### Task item
Search the data below for the string "Cmcm". Extract every line that contains it.

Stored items
{"compound": "ordered Ti1.5Hf0.5In", "space_group": "#123", "method": "PET-MAD-S 1.6 (machine-learned potential)", "E_form [eV/atom]": -0.1}
{"compound": "AuNbTiMn", "space_group": "#99", "method": "PET-OMat-S (machine-learned potential)", "E_form [eV/atom]": -0.2}
{"compound": "Zr2Hf2CN3", "space_group": "#65", "method": "MACE-MPA-0 (machine-learned potential)", "E_form [eV/atom]": -1.6}
{"compound": "ordered Mg0.5Cd0.5SiP2", "space_group": "#82", "system": "+1.2% biaxial strain in the (001) plane", "method": "r2SCAN meta-GGA", "atomic volume [Å³ per atom]": 21}
{"compound": "Zn2AgBO4", "space_group": "#121", "method": "DFT (PBEsol)", "incompressibility [GPa]": 162}
{"compound": "LaCuP2", "space_group": "I-4m2", "method": "DFT-LDA", "remark": "without LO-TO splitting", "highest-frequency Γ mode without LO–TO splitting [1/cm]": 435}
{"compound": "Sn2Au4SbBi", "space_group": "#139", "method": "rMS-RPBEl", "remark": "doubtful", "electronic DOS in a window of about ±0.2 eV centered on the Fermi energy [states/eV per atom]": 0.518}
{"compound": "ZnIrBa2N", "space_group": "#123", "method": "DFT-LDA", "softest optical mode frequency at q = 0 (negative if unstable) [1/cm]": 29.36}
{"compound": "Hf2SnSSe5", "space_group": "Cm", "system": "+1% uniaxial strain along [010]", "method": "PET-OMat-S+D3(BJ) (machine-learned potential)", "atomic volume [Å³ per atom]": 25}
{"compound": "Pb4SSe3", "space_group": "R-3m", "method": "r2SCAN meta-GGA", "E_form [eV/atom]": -0.7}
{"compound": "AlB4P3As2", "space_group": "#160", "system": "at 6 GPa", "method": "GFN1-xTB (tight binding)", "softest optical mode frequency at q = 0 (negative if unstable) [1/cm]": 25.12}
{"compound": "ordered CuIn0.5Al0.5TeSe", "space_group": "#1", "method": "HSE06 hybrid DFT", "E_form [eV/atom]": -0.6}
{"compound": "AgAuPdY", "space_group": "#119", "method": "DFT (PBEsol)", "second-order elastic constant C13 [GPa]": 106.6, "second-order elastic constant C33 [GPa]": 183.4, "second-order elastic constant C44 [GPa]": 57.20, "free-carrier plasma energy averaged over all directions [eV]": 4.551, "intraband plasma frequency ω_p (E ∥ ab) [eV]": 4.762, "intraband plasma frequency ω_p (E ∥ c) [eV]": 4.098}
{"compound": "GaAl4N2As3", "space_group": "R3m", "method": "OFR2", "calculated electronic band gap [eV]": 0.0}
{"compound": "AlIn6Sb7", "space_group": "#119", "method": "r2SCAN meta-GGA", "ρ [g/cm3]": 5.419, "mean distance to the closest neighbouring atom [angstrom]": 2.806, "unit-cell parameter a [angstrom]": 4.599, "c [angstrom]": 45.43, "average Sb-site bond length (4 nearest neighbors) [angstrom]": 2.815}
{"compound": "ordered Mg0.5Zn0.5Te0.25S0.75", "space_group": "#8", "method": "HSE06 hybrid DFT", "calculated minimum vertical band gap [eV]": 2.159}
{"compound": "Ga3AlNAs3", "space_group": "Pm", "method": "PET-MAD-S 1.6 (machine-learned potential)", "E_form [eV/atom]": -0.4}
{"compound": "SrPbWO6", "space_group": "P312", "method": "r2SCAN meta-GGA", "remark": "without LO-TO splitting", "highest-frequency Γ mode without LO–TO splitting [1/cm]": 767}
{"compound": "SnNb2", "space_group": "#65", "method": "r2SCAN meta-GGA", "remark": "without LO-TO splitting", "highest-frequency Γ mode without LO–TO splitting [1/cm]": 248}
{"compound": "V3AgCu", "space_group": "I4mm", "method": "PET-OMat-S (machine-learned potential)", "atomic volume [Å³ per atom]": 14}
{"compound": "RuTi5", "space_group": "#65", "method": "CHGNet 0.3.0 (machine-learned potential)", "remark": "doubtful: it relaxed to a cell whose proportions differ from the given one's by over 8%", "softest optical mode frequency at q = 0 (negative if unstable) [1/cm]": -64.80}
{"compound": "ordered Hf0.5Zr0.5RuSb", "space_group": "#115", "method": "PET-OMAD-S (machine-learned potential)", "E_form [eV/atom]": -0.6}
{"compound": "AgCu7", "space_group": "#225", "method": "GFN1-xTB (tight binding)", "atomic volume [Å³ per atom]": 15}
{"compound": "Ga6PAs4Sb", "space_group": "#156", "method": "r2SCAN meta-GGA", "unit-cell parameter a [angstrom]": 4.023, "c [angstrom]": 19.94, "ρ [g/cm3]": 5.173, "mean distance to the closest neighbouring atom [angstrom]": 2.452}
{"compound": "cubic diamond (C)", "system": "-1.5% biaxial strain in the (110) plane", "method": "HSE06 hybrid DFT", "calculated minimum vertical band gap [eV]": 6.784, "expt.": "unstrained C (diamond, Fd-3m): smallest direct gap = 7.2 eV (298 K)"}
{"compound": "ordered Mg0.2Zn0.8O", "space_group": "#139", "system": "+1.5% biaxial strain in the (100) plane", "method": "DFT (PBEsol)", "atomic volume [Å³ per atom]": 10}
{"compound": "B2AsSb", "space_group": "#160", "system": "+3% uniaxial strain along [1-100]", "method": "DFT (PBEsol)", "atomic volume [Å³ per atom]": 16}
{"compound": "Ba3ZrSnPbO9", "space_group": "P3m1", "method": "DFT (PBEsol)", "incompressibility [GPa]": 145}
{"compound": "Si5C3", "space_group": "#121", "method": "non-SCC DFTB (tight binding)", "atomic volume [Å³ per atom]": 14}
{"compound": "Zn2Cs", "space_group": "#74", "system": "on the lattice of CsHg2", "method": "PET-OMat-S (machine-learned potential)", "remark": "doubtful: it relaxed to a cell whose proportions differ from the given one's by over 8%", "softest optical mode frequency at q = 0 (negative if unstable) [1/cm]": 23.89}
{"compound": "YKS2", "space_group": "#166", "method": "DFT (PBEsol)", "remark": "without LO-TO splitting", "highest-frequency Γ mode without LO–TO splitting [1/cm]": 269}
{"compound": "rock-salt ZrC", "space_group": "Fm-3m", "system": "+3% biaxial strain in the (110) plane, other dimensions held", "method": "WC", "electronic DOS in a window of about ±0.2 eV centered on the Fermi energy [states/eV per atom]": 0.161, "average band velocity magnitude at E_F [10⁵ m/s]": 5.416}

First-principles data

## monoclinic ZnGeCl6 (No. 5), two-dimensional crystal, 1-layer
MACE-MPA-0 (machine-learned potential) results
remark: doubtful: it includes the strain energy of another functional's geometry
E_form: -0.99 eV/atom

## trigonal CoCu3Sn4 (No. 164)
GGA-PBEsol results
E_form: -0.06 eV/atom

## rhombohedral ordered Mg0.25Cd0.25Zn0.5O (No. 160)
MACE-MPA-0 (machine-learned potential) results
E_form: -1.72 eV/atom

## rhombohedral YSc2In2N5 (No. 160)
PET-OMat-S (machine-learned potential) results
E_form: -1.01 eV/atom

## CaAlBSnO6 (R3)
SevenNet-0 (machine-learned potential) results
E_form: -2.42 eV/atom

## SnGeSi5C5 (Cm)
DFT-LDA results
remark: doubtful: it includes the strain energy of another functional's geometry
E_form: 0.63 eV/atom

## tetragonal cupric oxide (No. 131)
vdW-DF2 results
remark: doubtful: it includes the strain energy of another functional's geometry
E_form: -0.74 eV/atom
measured: CuO (monoclinic, C2/c): formation enthalpy = -157.3 kJ/mol

## monoclinic NbMo2S3Se3 (No. 8)
PET-OMat-S (machine-learned potential) results
remark: doubtful: it includes the strain energy of another functional's geometry
E_form: -0.81 eV/atom

## monoclinic Hf2ZrSe6 (No. 12), two-dimensional crystal, 1-layer
MACE-MPA-0+D3(BJ) (machine-learned potential) results
E_form: -1.26 eV/atom

## orthorhombic ScNbSiGe (No. 26)
MACE-MPA-0 (machine-learned potential) results
E_form: -0.60 eV/atom

## monoclinic MoReS4 (No. 6), two-dimensional crystal, 1-layer
GGA-PBE results
remark: doubtful: it includes the strain energy of another functional's geometry
E_form: -0.63 eV/atom

## rhombohedral ordered Ga0.5Al0.5P (No. 160)
MS2 results
remark: doubtful: it includes the strain energy of another functional's geometry
E_form: -0.59 eV/atom

## monoclinic SnSi5 (No. 12)
PET-OMAD-S (machine-learned potential) results
E_form: 0.08 eV/atom

## cubic Bi7Si (No. 221)
PET-OMat-S (machine-learned potential) results
E_form: 0.23 eV/atom

## aluminum arsenide
PET-MAD-S 1.6+D3(BJ) (machine-learned potential) results
E_form: -0.60 eV/atom
measured: formation enthalpy = -116.3 kJ/mol (zincblende, 300 K)

## orthorhombic ordered Hf0.5Zr0.5O2 (No. 50)
SevenNet-0 (machine-learned potential) results
E_form: -3.44 eV/atom

## rhombohedral ordered Na0.5Li0.5Ta0.5Nb0.5S3 (No. 146)
PET-OMat-S (machine-learned potential) results
E_form: -0.91 eV/atom

## monoclinic ordered Hf0.5Ti0.5O2 (No. 13)
DFT-LDA results
E_form: -3.67 eV/atom
measured: HfTiO4 (orthorhombic alpha-PbO2 type, disordered, Pbcn): formation enthalpy = -2034 kJ/mol (powder, 298 K, oxide-melt solution calorimetry with tabulated oxide enthalpies)

## monoclinic ZrSn3S8 (No. 12)
DFT-LDA results
remark: doubtful: it includes the strain energy of another functional's geometry
E_form: -0.77 eV/atom

## triclinic Cd10Hg2SeSTe10 (No. 1)
DFT-LDA results
remark: doubtful: it includes the strain energy of another functional's geometry
E_form: -0.35 eV/atom

## monoclinic ordered Si0.375Ge0.625 (No. 8)
PW91 results
remark: doubtful: it includes the strain energy of another functional's geometry
E_form: 0.10 eV/atom

## SnSi2Ge3N8 (Pm)
GGA-PBEsol results
remark: doubtful
E_form: -0.36 eV/atom

## monoclinic Ge2Si (No. 12)
GGA-PBEsol results
E_form: 0.01 eV/atom

## monoclinic TaReSi4 (No. 12)
PET-MAD-S 1.6 (machine-learned potential) results
E_form: -0.35 eV/atom

## orthorhombic germanium monosulfide, two-dimensional crystal, 1-layer
DFT-LDA results
remark: doubtful: it includes the strain energy of another functional's geometry
E_form: -0.23 eV/atom

## rhombohedral Bi2Te2Se (No. 166)
DFT-LDA results
E_form: -0.28 eV/atom
measured: formation enthalpy = -0.2106 eV/atom (powder, 298 K, EMF of concentration cells)

## 2H-molybdenum ditelluride, two-dimensional crystal, 1-layer
r²SCAN results
remark: doubtful: it includes the strain energy of another functional's geometry
E_form: -0.31 eV/atom

## W2MoGeSi5 (Cm)
GGA-PBE results
E_form: -0.31 eV/atom

## In4AsP3 (P-43m)
GGA-PBE results
E_form: -0.23 eV/atom

## Sn3PbTe4 (Pm-3m)
GGA-PBE results
E_form: -0.32 eV/atom

## orthorhombic strontium magnesium fluoride (No. 36)
SevenNet-l3i5 (machine-learned potential) results
E_form: -3.76 eV/atom

## trigonal lead bromide (No. 164), two-dimensional crystal, 1-layer
rev-vdW-DF2 results
E_form: -1.08 eV/atom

First-principles data

PtAu₂Ga₆ in Immm, orthorhombic
functional: r2SCAN
remark: metallic, and in good metals electrons carry most of the heat
K/μ: 4.68
longitudinal sound velocity v_L: 3.39 km s⁻¹
transverse speed of sound: 1.38 km s⁻¹
mean sound velocity v_m: 1.56 km s⁻¹
Debye temperature: 176 K
minimum lattice thermal conductivity: 0.49 W/(m K)

RhPt₃Ge₄ in Pm, monoclinic
functional: r2SCAN
remark: metallic, and in good metals electrons carry most of the heat
K/μ: 2.38
longitudinal sound velocity v_L: 4.55 km s⁻¹
transverse speed of sound: 2.36 km s⁻¹
mean sound velocity v_m: 2.64 km s⁻¹
Debye temperature: 312 K
minimum lattice thermal conductivity: 0.81 W/(m K)

CaSc₂Ru in P4/mmm, tetragonal
functional: r2SCAN
remark: metallic, and in good metals electrons carry most of the heat
K/μ: 1.92
longitudinal sound velocity v_L: 4.96 km s⁻¹
transverse speed of sound: 2.75 km s⁻¹
mean sound velocity v_m: 3.07 km s⁻¹
Debye temperature: 316 K
minimum lattice thermal conductivity: 0.70 W/(m K)

Ti3Ta2Nb3 in Immm
functional: r2SCAN
remark: metallic, and in good metals electrons carry most of the heat
K/μ: 6.75
longitudinal sound velocity v_L: 4.14 km s⁻¹
transverse speed of sound: 1.46 km s⁻¹
mean sound velocity v_m: 1.66 km s⁻¹
Debye temperature: 189 K
minimum lattice thermal conductivity: 0.58 W/(m K)

La₃Sc in Pm-3m, cubic
functional: r2SCAN
remark: metallic, and in good metals electrons carry most of the heat
K/μ: 1.57
longitudinal sound velocity v_L: 3.15 km s⁻¹
transverse speed of sound: 1.85 km s⁻¹
mean sound velocity v_m: 2.05 km s⁻¹
Debye temperature: 189 K
minimum lattice thermal conductivity: 0.36 W/(m K)

TeS in P1, triclinic
functional: r2SCAN+rVV10
K/μ: 1.80
longitudinal sound velocity v_L: 2.79 km s⁻¹
transverse speed of sound: 1.57 km s⁻¹
mean sound velocity v_m: 1.75 km s⁻¹
Debye temperature: 170 K
minimum lattice thermal conductivity: 0.35 W/(m K)

Ca₂Ir₄ZnGe₃ in P-4m2, tetragonal
functional: r2SCAN
remark: metallic, and in good metals electrons carry most of the heat
K/μ: 3.12
longitudinal sound velocity v_L: 4.47 km s⁻¹
transverse speed of sound: 2.12 km s⁻¹
mean sound velocity v_m: 2.38 km s⁻¹
Debye temperature: 271 K
minimum lattice thermal conductivity: 0.71 W/(m K)

MgIn₂Se₂S₂ in R-3m, rhombohedral
functional: r2SCAN+rVV10
K/μ: 2.12
longitudinal sound velocity v_L: 3.59 km s⁻¹
transverse speed of sound: 1.94 km s⁻¹
mean sound velocity v_m: 2.16 km s⁻¹
Debye temperature: 219 K
minimum lattice thermal conductivity: 0.48 W/(m K)

ordered Mg₀.₇₅Zn₀.₂₅ in Cmcm, orthorhombic
functional: r2SCAN
remark: metallic, and in good metals electrons carry most of the heat
K/μ: 1.71
longitudinal sound velocity v_L: 5.39 km s⁻¹
transverse speed of sound: 3.09 km s⁻¹
mean sound velocity v_m: 3.43 km s⁻¹
Debye temperature: 377 K
minimum lattice thermal conductivity: 0.87 W/(m K)

La₃Co₂In₄ in P-6, hexagonal
functional: r2SCAN
remark: metallic, and in good metals electrons carry most of the heat
K/μ: 2.02
longitudinal sound velocity v_L: 3.72 km s⁻¹
transverse speed of sound: 2.03 km s⁻¹
mean sound velocity v_m: 2.27 km s⁻¹
Debye temperature: 232 K
minimum lattice thermal conductivity: 0.51 W/(m K)

La₆PdSn₂ in P-62m, hexagonal
functional: r2SCAN
remark: metallic, and in good metals electrons carry most of the heat
K/μ: 2.35
longitudinal sound velocity v_L: 3.27 km s⁻¹
transverse speed of sound: 1.71 km s⁻¹
mean sound velocity v_m: 1.91 km s⁻¹
Debye temperature: 178 K
minimum lattice thermal conductivity: 0.37 W/(m K)

Ba₅Ru₂O₉Br₂ in P6₃/mmc, hexagonal
functional: r2SCAN
K/μ: 2.20
longitudinal sound velocity v_L: 3.99 km s⁻¹
transverse speed of sound: 2.12 km s⁻¹
mean sound velocity v_m: 2.37 km s⁻¹
Debye temperature: 255 K
minimum lattice thermal conductivity: 0.60 W/(m K)

La2Mg3Zn2 in C2/m
functional: r2SCAN
remark: metallic, and in good metals electrons carry most of the heat
K/μ: 2.39
longitudinal sound velocity v_L: 3.91 km s⁻¹
transverse speed of sound: 2.03 km s⁻¹
mean sound velocity v_m: 2.27 km s⁻¹
Debye temperature: 230 K
minimum lattice thermal conductivity: 0.51 W/(m K)

SrAg in Cmcm
functional: r2SCAN
remark: metallic, and in good metals electrons carry most of the heat
K/μ: 2.07
longitudinal sound velocity v_L: 3.11 km s⁻¹
transverse speed of sound: 1.69 km s⁻¹
mean sound velocity v_m: 1.88 km s⁻¹
Debye temperature: 177 K
minimum lattice thermal conductivity: 0.36 W/(m K)

V₄Zn₂CN in P-3m1, trigonal
functional: r2SCAN
remark: metallic, and in good metals electrons carry most of the heat
K/μ: 1.45
longitudinal sound velocity v_L: 7.16 km s⁻¹
transverse speed of sound: 4.30 km s⁻¹
mean sound velocity v_m: 4.75 km s⁻¹
Debye temperature: 623 K
minimum lattice thermal conductivity: 1.7 W/(m K)

Y₁₀FeCd₃ in P6₃/mmc, hexagonal
functional: r2SCAN
remark: metallic, and in good metals electrons carry most of the heat
K/μ: 1.93
longitudinal sound velocity v_L: 3.97 km s⁻¹
transverse speed of sound: 2.20 km s⁻¹
mean sound velocity v_m: 2.45 km s⁻¹
Debye temperature: 240 K
minimum lattice thermal conductivity: 0.50 W/(m K)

### Exercise output
ordered Mg₀.₇₅Zn₀.₂₅ in Cmcm, orthorhombic
SrAg in Cmcm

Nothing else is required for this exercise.